After decades of bureaucratic delays, corruption and opposition from environmental groups, sea walls designed to protect Venice from ‘acqua alta’, or high water, went up on Saturday, testing their ability to combat the city’s increasingly threatening floods.
Officials said that by 10 am, all 78 floodgates securing three inlets to the Venetian lagoon had been raised, and even when the tide reached as high as four feet, water levels inside the lagoon remained stable.
Alvise Papa, the director of the Venice department that monitors high tides said that there wasn’t even a puddle in St Mark’s Square, and he said that had the flood barriers not been raised, approximately half the city’s streets would have been under water, and visitors to St Mark’s Square, which floods when the tide nears three feet, would have been wading in a foot and a half of water.

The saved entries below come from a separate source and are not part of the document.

Calculated properties

Q: What does transition-state theory on rev-vdW-DF2//r2SCAN+rVV10 give for tricarbonyl(trimethylenemethane)ruthenium adsorbed on a full inhibitor layer of trichloro(propyl)silane (bound by Si(nPr)Cl3 → SiC3H7Cl2* + Cl*; 2.0 per nm²), less one molecule per cell, on pristine Cu(111) (lateral cell area 1.48 nm², under 10 Pa of gas) (remark: not checked against measurements; with estimated vibrations)?
A: The common logarithm of the fraction of sites occupied by the intact molecule at equilibrium at 250 °C, disregarding reactions is -7.6.

Q: What does DFT-r2SCAN give for C on Si's site next to C on Si's site in alpha-quartz SiO2 [P3221] (charge +1, C1 symmetry, local vibrational mode: the 5th highest of 5, mostly of atoms other than the defect's C and C) (remark: may lie within the host's longitudinal optical band)?
A: The modal KE fraction (O neighbour, 1.29 Å from defect C) is 0.30, the modal KE fraction (O neighbour, 1.27 Å from defect C) is 0.28, the modal KE fraction (O neighbour, 1.28 Å from defect C) is 0.28 and the proportion of the vibrational mode's kinetic energy carried by the defect C with the larger separation from its closest O is 0.02.

Q: What does rev-vdW-DF2//r2SCAN+rVV10 give for the reaction NH2* + imidazole → N2C3H3* + NH3 on amorphous Si3N4 with 4.3 NH2 and 4.3 NH per nm² (1.16 nm² cell) (remark: not checked against measurements; its edge-sharing tetrahedra may be unusually reactive; one patch of a glass that a learned potential made; other bonds change too; the slab has a lower form)?
A: The ΔEr for forming the adsorbed products from the non-interacting reactants is -0.54 eV, the net reaction energy with reactants and products at infinite separation is -0.39 eV and the reaction energy for desorption of the gaseous product is 0.15 eV.

Q: What does optB88-vdW//rev-vdW-DF2 give for HCl on Co/Si-terminated CoSi(100) with 16.2 preadsorbed Si atoms per nm² (lateral cell area: 1.17 nm²) (remark: the same calculation in rev-vdW-DF2 missed its lab check on clean surfaces; the surface itself rearranges; the layer rearranges into a lower form than its reference; the layer is metastable; it binds differently on the clean surface)?
A: The adsorption energy penalty vs. the clean surface (positive = weaker binding) is -0.40 eV.

Task: estimate the r2SCAN-D4//ωB97X-D3(BJ) result for the gas-phase dissociative ionization e⁻ + AlMe2(SiCl3) → AlMe2⁺ + SiCl3 + 2 e⁻ (remark: not checked against measurements).
Answer: thermochemical threshold Eth(0 K) 9.19 eV

Task: estimate the HSE06 on r2SCAN geometries result for an O atom (bonded to 1 In, 1 Ga and 2 Zn; 3.39 Å from the defect) at an O vacancy (charge +2; the missing O was bonded to 1 In and 3 Zn; nearest metals Zn at 1.8 Å, Zn at 2.7 Å, In at 3.1 Å, Zn at 3.5 Å and Ga at 3.6 Å) in a-InGaZnO (In:Ga:Zn = 2:1:2) (remark: such values missed their lab check; a learned potential made the glass; includes a lasting rearrangement of the glass; the sign means little, as η is near 1).
Answer: nuclear quadrupole coupling constant C_Q of ¹⁷O -2.81 MHz

Q: What does a collision-limit estimate on ωB97M-V//PBE0-D3(BJ) give for the gas-phase reaction MgFCl → MgCl + F (remark: not checked against measurements)?
A: The log10 of the upper-bound first-order rate constant (s⁻¹) in the high-pressure limit at 200 °C is -47.4, the log10 of the upper-bound first-order rate constant (s⁻¹) in the high-pressure limit at 300 °C is -36.2 and the log10 of the upper-bound first-order rate constant (s⁻¹) in the high-pressure limit at 400 °C is -28.4.

Task: estimate the DFT-HSE06 result for a substitutional nitrogen impurity (N_O) in amorphous In-Ga-Zn-O of composition In:Ga:Zn = 1:3:2 (at the oxygen site whose three bonds to gallium measured 1.85, 1.87 and 1.89 Å before defect formation) (remark: a learned potential made the glass; not checked against measurements, and a related check on crystals missed; the RPA puts such levels lower in energy; one site in one model).
Answer: (+/-) defect level below the bottom of the conduction band 1.38 eV

Task: estimate the PBEsol ΔSCF on r2SCAN+rVV10 geometries result for a C atom (bonded to O and 2 C) of intact adsorbed hexafluoroacetylacetone (enol) on pristine TiN(100) (coverage 0.86 × 10¹⁴ cm⁻²) (remark: its lab check passed, but had no case like this; at best metastable, as a reacted form is lower).
Answer: EB(C 1s) (EF = 0, calibrated to one experimental line) 286.29 eV

Task: estimate the harmonic transition-state theory on r2SCAN+rVV10//rev-vdW-DF2 result for the reaction HCO* → CO* + H* on Ir(211) (remark: the same calculation in rev-vdW-DF2 missed its lab check on barriers; the saddle is mainly another motion than the bond's breaking).
Answer: log10 k_fwd (s⁻¹) at 200 °C 8.3, log10 k_fwd (s⁻¹) at 300 °C 9.3, log10 k_fwd (s⁻¹) at 400 °C 10.0 and log10 of the reverse rate constant in s⁻¹ at 300 °C, per site at unit coverages -3.5

Task: estimate the DFT-PBEsol result for vacancy-compensated B-doped Hf0.5Zr0.5O2 (monoclinic, P21/c) with 6.25% B on cation sites and 1.56% vacancies on O sites (fully relaxed, single Hf15Zr15B2O63 SQS) (remark: not checked against measurements).
Answer: shortest pseudocubic lattice parameter 5.112 Å, middle pseudocubic lattice parameter 5.163 Å and maximum pseudocubic lattice parameter 5.305 Å

Q: What does RPBE ΔSCF on r2SCAN+rVV10 geometries give for a Mo atom (in Cl4Mo; bonded to 4 Cl, and to 3 Mo of the surface) of the adsorbed product of the step MoCl5 → MoCl4* + Cl* on bare Mo(110) (coverage 0.89 per nm²) (remark: its lab check passed, but had no case like this; the product may have lower forms; less sure for a transition metal in a compound)?
A: The EB(Mo 3d5/2) (EF = 0, calibrated to one experimental line) is 227.80 eV and the Mo 3d5/2 core-level shift with respect to the substrate line is -0.09 eV.

Task: estimate the ωB97X-D3(BJ) result for gaseous MoCl(CO)2 (name: dicarbonylchloromolybdenum) (remark: a ground state's spin is unsure).
Answer: zero-point vibrational energy 0.458 eV, harmonic wavenumber of the lowest-frequency vibration 41 1/cm and highest normal-mode frequency (harmonic) 2126 1/cm

Task: estimate the r2SCAN with a full core hole result for an O atom (neighbours Ga at 1.92 Å (which has 4 O), Ga at 1.94 Å (4 O), Zn at 1.99 Å (5 O), In at 2.28 Å (6 O); 2.47 Å from the defect) at an O vacancy (charge +2; the missing O was bonded to 2 In and 1 Ga; nearest metals Ga at 2.4 Å, In at 2.5 Å, In at 2.5 Å, Ga at 3.0 Å and Zn at 3.1 Å) in amorphous InGaZnO4 (1 eV broadening, energy scale calibrated to ZnO's measured peak) (remark: not checked against measurements; a learned potential made the glass).
Answer: absolute height of the 1st of 3 peaks in the oxygen K-edge absorption spectrum 1.59 Mb, O K-edge absorption cross section at the 2nd of 3 peaks 0.66 Mb and photoabsorption cross-section σ at the 3rd of 3 O K-edge peaks 0.44 Mb

Q: What does DFT-r2SCAN give for SiC [P63mc] (4H polytype, in biaxial tension in (0001), equal strains in the plane, free along its normal)?
A: The frequency of the softest non-translational phonon mode in a small supercell under 16% biaxial strain (negative values denote imaginary modes) is 5.38 THz.

Q: What does RPBE on r2SCAN geometries give for germanium diffusing by the vacancy mechanism in Al3Sc [Pm-3m] (Al sublattice, paired with V_Al, rich limits at the elemental references or the onset of spontaneous vacancy formation, other compounds not considered) (remark: the same calculation in r2SCAN missed its lab check; diffusion in real samples may be far faster)?
A: The Ea for diffusion, equilibrium cv, Al-rich is 2.15 eV and the Ea for diffusion, equilibrium cv, Sc-rich is 1.57 eV.

Q: What does a mean-field microkinetic model on RPBE//rev-vdW-DF2 (worse than guessing on published processes) give for thermal ALD of RhAl on Al/Rh-terminated RhAl(110) from Rh(C2H4)2Cp, then Al(CH3)3 (doses: 10 Pa for 2 s then 100 Pa for 10 s, with 5 s purges) (remark: this model missed its lab check; the model has no sink for the precursor's carbon, so any that stays limits growth; no growth of RhAl, with solid C favoured; that may be false, as this functional puts deposition too far uphill)?
A: The net Al atom uptake per ALD cycle at 100 °C is 0.00 atoms/nm², the net Rh atom uptake per ALD cycle at 100 °C is 0.00 atoms/nm², the net Al atom uptake per ALD cycle at 200 °C is 0.00 atoms/nm² and the net Rh atom uptake per ALD cycle at 200 °C is 0.00 atoms/nm².

Task: estimate the r2SCAN+rVV10 result for the reaction GeH4(g) → GeH3* + H* (dissociative adsorption; GeH3 goes to the P atom and H to the Ge atom) at the two atoms of one dimer (bare Ge and bare P) on clean Ge(001)-2×1 (2.56 nm² cell).
Answer: transition-state interatomic distance of the Ge–P bond made in the reaction 2.75 Å, transition-state interatomic distance of the H–Ge bond made in the reaction 1.67 Å, d(Ge–H) at the TS (bond cleaved) 1.85 Å and lower bound on ν_imag at the transition state 254 1/cm

Task: estimate the DFT-HSE06 result for Si substitutional at the S site of freestanding single-layer 2H-MoS2 (remark: such sites, shapes and spins missed their lab check).
Answer: μ_spin, net, at charge +2 0.0 μ_B, distance from Si to the nearest S atom, charge state q = +2 2.36 Å, q_Bader(Si), charge state +2 0.85 e, μ_spin, net, at charge +1 1 μ_B, distance from Si to the nearest S atom, charge state q = +1 2.49 Å and q_Bader(Si), charge state +1 0.53 e

Q: What does HSE06-D3(BJ) on r2SCAN+rVV10 geometries give for the H-WSTe/WSe2 heterobilayer with AbA BaB stacking (top layer S-W-Te from the bottom up) (sites labeled bottom to top, uppercase for anions and lowercase for cations, strained to the same lattice parameter) (remark: not checked against measurements)?
A: The electrostatic potential difference (vacuum above minus vacuum below) is 1479.4 mV.

Task: estimate the r2SCAN-D4//ωB97X-D3(BJ) result for the gas-phase dissociative ionization e⁻ + HNO3 → NO3⁺ (as loosely held pieces) + H + 2 e⁻ (parent molecule: nitric acid).
Answer: thermochemical threshold Eth(0 K) 15.86 eV

Q: What does r2SCAN+rVV10 give for a 5-layer stack of WSe2 in AbA BcB CbC BaB AcA stacking (bottom-up stacking notation, uppercase anions) (remark: not checked against measurements)?
A: The difference in mean electrostatic potential at the atomic sites (layer 2 minus layer 1, counted from the bottom) is -39.4 mV, the upward e⁻ transfer (layer 1 → layer 2) is 1.34 ×10¹² cm⁻², the difference in mean electrostatic potential at the atomic sites (layer 3 minus layer 2, counted from the bottom) is -0.9 mV, the upward e⁻ transfer (layer 2 → layer 3) is -0.03 ×10¹² cm⁻², the difference in mean electrostatic potential at the atomic sites (layer 4 minus layer 3, counted from the bottom) is -48.3 mV and the upward e⁻ transfer (layer 3 → layer 4) is 1.45 ×10¹² cm⁻².

Q: What does DFT-r2SCAN give for an N atom (bonded to 5 Ti at 2.07 to 2.13 Å; 2.2 Å into the electrode from the electrode's outer plane) in a stack of monoclinic ZrO2(010) between TiN(001) electrodes with 5.5 more O per nm² (remark: one small model of the interface)?
A: The q_Bader(N) in the ground state is -1.74 e.

Task: estimate the DFT (LDA) result for rutile TiO2 with 3 Hf for Ti in 8 formula units (one quasi-random cell, stress-free, space group Imm2, the ideal rutile cell's axes a ≤ b, single domain at 0 K and fixed strain) (remark: the same calculation in r2SCAN+rVV10 missed its lab check; the cell is polar, so this may be a frozen ferroelectric's response; undoped rutile TiO2 comes out much too soft).
Answer: minimum eigenvalue of the total (electronic + ionic) dielectric tensor 44.9, intermediate principal value of the static permittivity tensor 72.2 and largest principal static dielectric constant 77.0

Luigi Brugnaro, Venice’s recently re-elected mayor said with pride and joy that everything was dry.
Designed some four decades ago to help protect Venice from flooding, the mobile barrier system was stalled by cost overruns, corruption, and resistance from environmental and conservation groups.
The cost of the system tripled from initial estimates, and a 2014 bribery scandal led to the detention of the then-mayor, Giorgio Orsoni, and dozens of others, including politicians and businessmen involved in the project.
Giorgio Orsoni and some of the others charged were exonerated.
Giuseppe Fiengo, one of the commissioners who had led the project since 2014 said that it was an extremely challenging situation, but gradually they’ve been able to settle things, but he said that for the first time, with high water, Venice didn’t flood.
The floodgates had been tested several times over the past summer, but under less threatening weather conditions than those on Saturday.
Alberto Scotti, the engineer who designed them said that this time they raised them to defend Venice.
The system is not quite operational yet – some infrastructure still needs to be completed, and workers haven’t yet been thoroughly trained, so Saturday’s procedure was technically a test.
Alberto Scotti said that the test had a purpose – to ensure the safety of the city.
The construction firms building the system have until December 2021 to complete the work.
When it’s completely operational, the floodgates will be activated whenever the tide reaches three and a half feet. Until then, the floodgates will be utilised when the tide reaches four feet, as it did on Saturday.
However, will reducing its short term effects sidestep a fatal outcome for the city? Or is it just a temporary solution to more damaging tides due to advancing sea levels, warmer oceans and increased incidence of more robust weather storms?
But I’m sure Noah and his Arc would be extremely proud, and it’s probably only a matter of time before it’s an aquatic attraction.